● WHAT YOU WILL DO: Decide whether each statement below agrees with the article on Bunzl, replying yes or no and quoting exactly the words that settle it. 1. Bunzl's net debt was lower at the end of 2011 than at the end of 2010. 2. CDW Merchants is based in Boston. 3. Bunzl anticipates lower organic growth in Continental Europe compared to 2011.

● PASSAGE FOR REVIEW:
The group operating margin (before intangible amortisation and acquisition related costs) rose by one-fifth of a percentage point to 6.6%.

"A combination of strong organic growth, good performance from the acquisitions made in 2010 and increased acquisition spend during 2011 all contributed to another successful year," declared Michael Roney, Chief Executive of Bunzl.

Talking of acquisitions, Bunzl is at it again, acquiring Chicago-based CDW Merchants, a retail gift packaging and visual merchandising solutions and products to the speciality retail and online retailing sectors throughout the USA.

Bunzl was being coy about the cost of the acquisition but did reveal that CDW's revenue in the year ended 31st December 2011 was $11.9m and the gross assets acquired are estimated to be $1.3m, so in Bunzl's terms it qualifies as a small bolt-on acquisition.

The pipeline for acquisitions by no means voided as the group continues discussions with a number of potential targets.

Net debt at the year end was £652.9m compared to £716.8m at the end of 2010. The net debt to EBITDA (earnings before interest, tax, depreciation and amortisation) ratio reduced to 1.7 times compared to 2.1 times at the previous year end.

"Looking ahead, even though the outlook for economic growth remains uncertain, we believe that our resilient business model, strong market position and promising acquisition pipeline will continue to provide further opportunities for the growth and development of the group," Roney said.

"In North America we expect continued strong organic growth with stable operating margins. In Continental Europe, while we anticipate lower organic growth compared to 2011 as a result of the reduced economic growth forecasts for many European economies, we will benefit from the positive impact of the acquisitions completed in 2011. In UK & Ireland, in spite of the ongoing sluggish economy, we expect to see an improved performance this year. Rest of the World should experience strong organic growth and the full year impact of the acquisitions made in 2011 will enhance the overall results," Roney predicted.

● DATASET EXTRACT:
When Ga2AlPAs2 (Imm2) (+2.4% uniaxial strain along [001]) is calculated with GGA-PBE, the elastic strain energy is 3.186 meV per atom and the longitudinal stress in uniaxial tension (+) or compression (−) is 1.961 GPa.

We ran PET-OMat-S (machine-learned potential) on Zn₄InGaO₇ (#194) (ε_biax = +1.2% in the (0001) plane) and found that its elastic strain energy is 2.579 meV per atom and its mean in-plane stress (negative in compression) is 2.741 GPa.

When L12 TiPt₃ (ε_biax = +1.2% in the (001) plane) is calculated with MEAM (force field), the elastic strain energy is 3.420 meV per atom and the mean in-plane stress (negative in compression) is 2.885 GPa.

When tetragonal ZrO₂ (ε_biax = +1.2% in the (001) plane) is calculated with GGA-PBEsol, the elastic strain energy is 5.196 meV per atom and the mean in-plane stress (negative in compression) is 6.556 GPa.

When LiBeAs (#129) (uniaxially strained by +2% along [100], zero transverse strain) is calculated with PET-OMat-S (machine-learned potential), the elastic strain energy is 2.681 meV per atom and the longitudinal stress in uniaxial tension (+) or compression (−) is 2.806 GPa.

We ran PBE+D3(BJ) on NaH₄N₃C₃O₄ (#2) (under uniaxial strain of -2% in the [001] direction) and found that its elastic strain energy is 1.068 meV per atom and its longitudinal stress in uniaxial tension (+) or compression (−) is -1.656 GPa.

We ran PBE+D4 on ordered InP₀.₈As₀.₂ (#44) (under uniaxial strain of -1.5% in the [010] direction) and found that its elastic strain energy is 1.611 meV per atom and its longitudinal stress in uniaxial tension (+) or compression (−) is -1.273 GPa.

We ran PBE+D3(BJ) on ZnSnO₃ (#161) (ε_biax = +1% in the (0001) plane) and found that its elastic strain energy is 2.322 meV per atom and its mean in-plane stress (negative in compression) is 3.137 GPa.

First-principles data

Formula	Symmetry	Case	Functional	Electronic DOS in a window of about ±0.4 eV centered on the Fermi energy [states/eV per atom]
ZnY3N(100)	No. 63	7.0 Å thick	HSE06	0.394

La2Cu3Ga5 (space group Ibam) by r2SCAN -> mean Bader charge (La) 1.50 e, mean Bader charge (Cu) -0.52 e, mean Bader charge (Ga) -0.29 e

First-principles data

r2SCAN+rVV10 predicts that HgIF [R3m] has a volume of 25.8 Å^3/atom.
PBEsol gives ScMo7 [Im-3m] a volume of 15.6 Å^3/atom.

● RESPONSE:
1. Yes: "Net debt at the year end was £652.9m compared to £716.8m at the end of 2010."
2. No: "Chicago-based CDW Merchants"
3. Yes: "In Continental Europe, while we anticipate lower organic growth compared to 2011"